And so, my twenty five year sojourn into the world of the suffering, in that there is, in some ways, no more evocative of suffering than people trying to enjoy themselves, carrying about their egos, their wants, needs, hearing themselves talk, listening to music that put them in the mood, drinks, food, company… And I was waiting on them, serving, turning up the music even, doling out, in the bad old days, a shot. It was done out of love, at least I'd like to think, out of the spirit of wishing to share a social life, as much as trying to fit in somewhere, and because I have an affection for restaurant people. Perhaps, too, I became addicted to entertaining the crowd, as if that gave me a persona, a reason to be in the give and take of daily life.
I tended to find it suffering, personally, but then again it was work. "That's why they call it work," as people say, who know. It was my job.
And in the meantime, I searched. I read. I read things as background, I read things to try out, and I hoped that one day I would find seriousness and commitment to something, in a lasting steady way, something that made sense to me. I went through phases.
And even as I felt a vague uneasiness, not really knowing what else to do for employment of a most basic sort, I continued on under my own illusions, pressed as I was by my profession to, say, learn about wine. I was still operating under all the illusions that a good thorough reading of Buddhism and the practice of it does its best to exactly dispel, the very ones, which are basic and endemic, and perhaps rather problematic for modern Westerners to remove.

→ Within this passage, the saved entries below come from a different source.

Properties predicted by machine learning for known or invented materials:

α-FeSi2/ZnO(0001) Schottky contact by ML-r²SCAN with HSE06 band edges (remark: this method failed a lab check) → φ_Bn -0.61 eV
melt-quenched amorphous 35.1Al2O3-37.8ZnO-27SiO2 (mol%) by ML-r²SCAN with HSE06's shift (remark: a learned potential made the glass; this method failed a lab check) → estimated optical band gap E_g from the Tauc plot 4.46 eV
intermetallic ZrFeGa5 [P4/mmm, No. 123], (112) surface by ML-r²SCAN → specific surface energy 1.17 J/m2
Pt3Os on amorphous HfO2 by ML-r²SCAN (remark: a learned potential made the glass) → rigid work of separation 1.60 J/m2
Sn [C2/m, No. 12], Mo at infinite dilution by ML-r²SCAN+rVV10 → dissolution energy from the elemental solute 2.47 eV
a-Si0.7Lu0.3O0.74N0.74/Ge7Sn insulator-semiconductor interface by ML-r²SCAN with hybrid band edges (remark: a learned potential made the glass; this method failed a lab check) → conduction band discontinuity ΔE_c (positive if higher in Si0.7Lu0.3O0.74N0.74) 3.28 eV
2L-SrAl2Te4 by ML-r²SCAN+rVV10 (remark: this method failed a lab check) → work of adhesion 0.247 J/m2
interface of β-Al0.25In0.5Ga1.25O3 with β-Lu1.25In0.25Ga0.5O3 on β-Ga2O3(001) by an ML model of a dielectric-dependent hybrid + spin-orbit coupling (remark: this method failed a lab check) → conduction band discontinuity ΔE_c (positive if higher in β-Lu1.25In0.25Ga0.5O3) 1.03 eV
Fm-3m Al(111) on R-3m CaCN2(01-12) by ML-r²SCAN+rVV10 with HSE06 band edges (remark: this method failed a lab check) → φ_Bn 1.86 eV
In0.1875Al0.625Ga0.1875As/AlAs on GaAs(001) by ML-HSE06 + spin-orbit coupling (remark: this method failed a lab check) → valence band discontinuity ΔE_v (positive if higher in In0.1875Al0.625Ga0.1875As) 0.30 eV
Ag(001) on SrF2(111) (fluorite structure) by ML-r²SCAN+rVV10 (remark: this method failed a lab check) → interfacial work of separation 0.43 J/m2
Pt4Ca2Ge3Sb [P-4m2, No. 115] by ML-r²SCAN → formation energy from the elements -0.79 eV/atom
SnC (tin carbide) [F-43m, No. 216], As_i center by an ML model of the study of a defect (r²SCAN, against HSE06's band edges) (remark: further charges may be stable) → E_f(defect) at E_F = (E_V + E_C)/2 for the most favorable chemical potentials 5.34 eV
melt-quenched amorphous Hf0.86Y0.14O0.945N0.657 by ML-r²SCAN+rVV10 (remark: a learned potential made the glass) → ΔE_form -2.90 eV/atom
S21H30CuF6Sb [R3, No. 146] by ML-r²SCAN+rVV10 → CBM effective mass 3.2 m₀
intermetallic KIr26Ni [P-3, No. 147] by ML-r²SCAN → formation energy from the elements 0.03 eV/atom
RuS2(100) with a CaPtO3(110) overlayer by ML-r²SCAN+rVV10 (remark: this method failed a lab check) → interfacial work of separation 1.90 J/m2
ZnNiSi2 (zinc nickel silicide) [C2, No. 5] by ML-r²SCAN → formation energy from the elements -0.18 eV/atom
KN3O3 [Fddd, No. 70] by ML-r²SCAN (remark: without LO-TO splitting) → highest optical phonon frequency at Γ 1657 cm-1
PtTiO4 (platinum titanium oxide) [Pnma, No. 62], Ti_Pt + Pt_Ti antisite pair, charge: 0 by ML-r²SCAN → formation energy of a close antisite pair 0.05 eV
LiF(100) with a β-W(100) overlayer by ML-r²SCAN+rVV10 with HSE06 band edges (remark: this method failed a lab check) → φ_Bn 4.98 eV
intermetallic Ca12Ag2Au [P-62m, No. 189], (0001) surface by ML-r²SCAN → specific surface energy 0.51 J/m2
Ti5Si3/ZnO(0001) Schottky contact by ML-r²SCAN → interface energy per unit area -2.02 J/m2
NaTi3Ir3AlTe [I-4m2] by ML-r²SCAN → estimated band-gap energy 0.00 eV
monolayer PtSe2 on Y(0001) by ML-r²SCAN+rVV10 with HSE06 band edges (remark: this method failed a lab check) → φ_Bn 1.22 eV
ML BiOCl/AuIn2(111) by ML-r²SCAN+rVV10 with HSE06 band edges (remark: this method failed a lab check) → φ_Bn -0.29 eV
amorphous As oxynitride with 23% N by ML-r²SCAN (remark: a learned potential made the glass) → energy of formation per atom -1.42 eV/atom
interface of Ba0.5Ca0.5Sn0.5Ti0.5O3 with PbSnO3 on Ba0.5Pb0.5TiO3(001) by an ML model of a dielectric-dependent hybrid + spin-orbit coupling (remark: this method failed a lab check) → valence band discontinuity ΔE_v (positive if higher in Ba0.5Ca0.5Sn0.5Ti0.5O3) -0.88 eV
CsTe4Se2 [P1], (011) surface by ML-r²SCAN+rVV10 → specific surface energy 0.22 J/m2
interface of AlAsSb (Sb fraction 0.125) with InP on GaAs(001) by ML-HSE06 + spin-orbit coupling (remark: this method failed a lab check) → valence band discontinuity ΔE_v (positive if higher in AlAs0.875Sb0.125) 0.06 eV
intermetallic Zr3Os [Cmcm, No. 63] by ML-GGA-PBEsol → bulk modulus K 129 GPa
Ru(10-10) with an AlB2-type YSi2(10-11) overlayer by ML-r²SCAN+rVV10 (remark: this method failed a lab check) → interfacial work of separation 4.33 J/m2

Calm and self-control, that's what I needed, so that I could see the stirring up of something sensually based, but rather than being taken by it, keep a distance. In the old days, illusioned, the opening riff of The Rolling Stones "(I Can't Get No) Satisfaction" would gain its hold over me, just as the patron's demand that the barman have a particular kind of personality viewed from his or her own self-based illusions, but I meditated and strove to not react. And of course, how could I not feel shame about that, not being able to draw the line between that which takes us out of illusions and that which pushes us in.

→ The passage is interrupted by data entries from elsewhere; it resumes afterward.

Crystal; Space group; Functional; Remark; Degree of transport spin polarisation [%]
AlFeZn; Imma, orthorhombic; ML-r²SCAN; -; 40
Ca2MoZn4Ga3; P-4m2, tetragonal; ML-r²SCAN; -; -5
Ni6Pt5Ga; Immm, orthorhombic; ML-r²SCAN; -; 52
ZnPd2Cu; R-3m, rhombohedral; ML-r²SCAN; -; 20
Al4GaFe8Co5Bi; I4mm, tetragonal; ML-r²SCAN; -; 78
Hf2Nb15AlCu2; R3m, rhombohedral; ML-r²SCAN; -; -1
VZr3C; P2_1/c, monoclinic; ML-r²SCAN; -; 1
iron(III) telluride; R-3, rhombohedral; ML-r2SCAN+rVV10; -; 55
ScCr8; I4/mmm; ML-r²SCAN; -; 17
MgRhNi2; P4/mmm, tetragonal; ML-r²SCAN; -; 17
Nb2Ni3Ag3; Pmmm; ML-r²SCAN; -; 6
Zr3PtFe4; P4/mmm, tetragonal; ML-r²SCAN; -; 32
Rh3CuZn3; Imm2, orthorhombic; ML-r²SCAN; -; 19
CoPtAs; P2_1/m, monoclinic; ML-r²SCAN; -; 28
Sc4CuBi; P2_1/m, monoclinic; ML-r²SCAN; -; 5
TaMn6Ga5; Immm, orthorhombic; ML-r²SCAN; -; 38
Sc6Cu5Rh; Immm; ML-r²SCAN; -; -3
Fe2Pt3Rh2; C2/m, monoclinic; ML-r²SCAN; -; 24
RuRh4B2; Aem2, orthorhombic; ML-r²SCAN; -; 4
DyCo3Ga2; P6/mmm, hexagonal; ML-r²SCAN; 4f moments left out; 40
CeV2Ge2; P4/mbm; ML-r²SCAN; -; -15
V2BPd8; C2/m, monoclinic; ML-r²SCAN; -; -8
Rh2Ir3Pt2; C2/m, monoclinic; ML-r²SCAN; -; -5
Ni2InSn; P-3c1; ML-r²SCAN; -; 23
UCa4Ge12; Im-3, cubic; ML-r²SCAN; -; -20
Mg2Ti2Ni15; R-3m, rhombohedral; ML-r²SCAN; -; 26
SrFe4Zn8; I4/mmm, tetragonal; ML-r²SCAN; -; 49
Co3Ni2Ag2; C2/m, monoclinic; ML-r²SCAN; -; 69
YbEuAg2Sb2Pt6; P3, trigonal; ML-r²SCAN; -; -9
La4MgRu; F-43m, cubic; ML-r²SCAN; -; -2
Ba3LaNi2O8; Amm2, orthorhombic; ML-r2SCAN+U; -; 100
La5Ni3; R-3m, rhombohedral; ML-r²SCAN; -; -1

* orthorhombic titanium diboride (TiB₂) [No. 60], B vacancy (Vac_B) diffusion, path: the easiest: ML-r²SCAN on a learned potential's paths migration energy ΔE_m 1.28 eV
* rhombohedral AlPmCa₂ [No. 160]: ML-r²SCAN+rVV10 bare plasma frequency ω_pl 1.68 eV
* bilayer AcSe3: ML-r²SCAN+rVV10 (remark: this method failed a lab check) separation energy per unit area 0.324 J/m²
* hexagonal Rb₂Se₂ [No. 189], F dopant on a Se site, in the growth that favours it most: ML-r²SCAN+rVV10 with HSE06 band edges (remark: further charges may be stable) formation energy (E_F = E_g/2) 0.73 eV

Estimates, from a fitted model

For each compound: ML-estimated electron affinity [eV]; ML-estimated band gap [eV]; ML-estimated formation enthalpy per atom [eV/atom]; ML-estimated heat conductivity [W m⁻¹ K⁻¹]
La0.5025Ir0.1675S2: 3.8, 1.74, -1.36, 1.62
KCdAg₃C₆N₆: 2.4, 4.37, 0.24, 1.12
HC₃Br₈Cl₃: 3.4, 3.78, -0.09, 1.11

- La2YMgSc2CoCu2 (space group #123): ML-r2SCAN imaginary part of the interband dielectric function at 3 eV 10
- intermetallic MgRh6Sn4 (space group #187): ML-r2SCAN imaginary part of the interband dielectric function at 3 eV 11
- intermetallic CaScTaIr2 (space group #119): ML-r2SCAN imaginary part of the interband dielectric function at 3 eV 10
- intermetallic Ca3Mg3Co2Cu (space group #189): ML-r2SCAN imaginary part of the interband dielectric function at 3 eV 7.5
- Gd2HfCoIrRh6 (space group #194): ML-r2SCAN imaginary part of the interband dielectric function at 3 eV 18
- Nb6Zn3Fe6Ni3N7 (space group #156): ML-r2SCAN imaginary part of the interband dielectric function at 3 eV 17
- Y2TiPt (space group P4/mmm): ML-r2SCAN imaginary part of the interband dielectric function at 3 eV 9
- Ca8Au2N3 (space group C2/m): ML-r2SCAN imaginary part of the interband dielectric function at 3 eV 5.4
- ZnBi2Sn (space group Cmcm): ML-r2SCAN imaginary part of the interband dielectric function at 3 eV 14
- intermetallic SrHfSn6 (space group #123): ML-r2SCAN imaginary part of the interband dielectric function at 3 eV 14
- Mn2Pd3Cu2 (space group C2/m): ML-r2SCAN imaginary part of the interband dielectric function at 3 eV 14
- CaLuGe (calcium lutetium germanide) (space group #139): ML-r2SCAN imaginary part of the interband dielectric function at 3 eV 11
- Ca5Y9GeSb13 (space group #63): ML-r2SCAN+rVV10 imaginary part of the interband dielectric function at 3 eV 11
- YMg2As2 (space group P-3m1): ML-r2SCAN imaginary part of the interband dielectric function at 3 eV 9
- intermetallic Ta2NbRh (space group #40): ML-r2SCAN imaginary part of the interband dielectric function at 3 eV 18
- InNiCuAs2 (indium nickel copper arsenide) (space group #119): ML-r2SCAN imaginary part of the interband dielectric function at 3 eV 12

Predictions of a model fitted to DFT for real and hypothetical materials (not first-principles results)

ML-r2SCAN+rVV10 gives Re5Ca (space group R32) an incompressibility of 235 GPa.

ML-r2SCAN+rVV10 gives K₃AlS₂ (space group P31m, trigonal) an incompressibility of 14 GPa.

Could you not see the love in Kerouac, for going along trips with his troubled friends, as if wanting to suffer along with them in hopes all would find the Buddhist Enlightenment he explicitly wrote about so often and so seriously, along with the Christian part of his ethos; could one not see that though it tends to be mixed in with a few things that might make an excitable reader want to fire up some of his own egotistical false self illusions. You have to be very careful.
You do have to be very careful, and that was why I might thank the great force of dharma love for not leading me into some circumstances where I would be more forced to be attached, as awful as that sounds. But it would seem to me that you'd be a better Buddhist not necessarily by being a college professor, at least these days. Or that I also found some strange part of my psyche never lead me to the conventional long term relationship, the consuming job, other calamities as may still befall me. Experience, always a strange and thought provoking thing for me, such that one could very easily lampoon my pensive slow walk or the lazy act of introspection.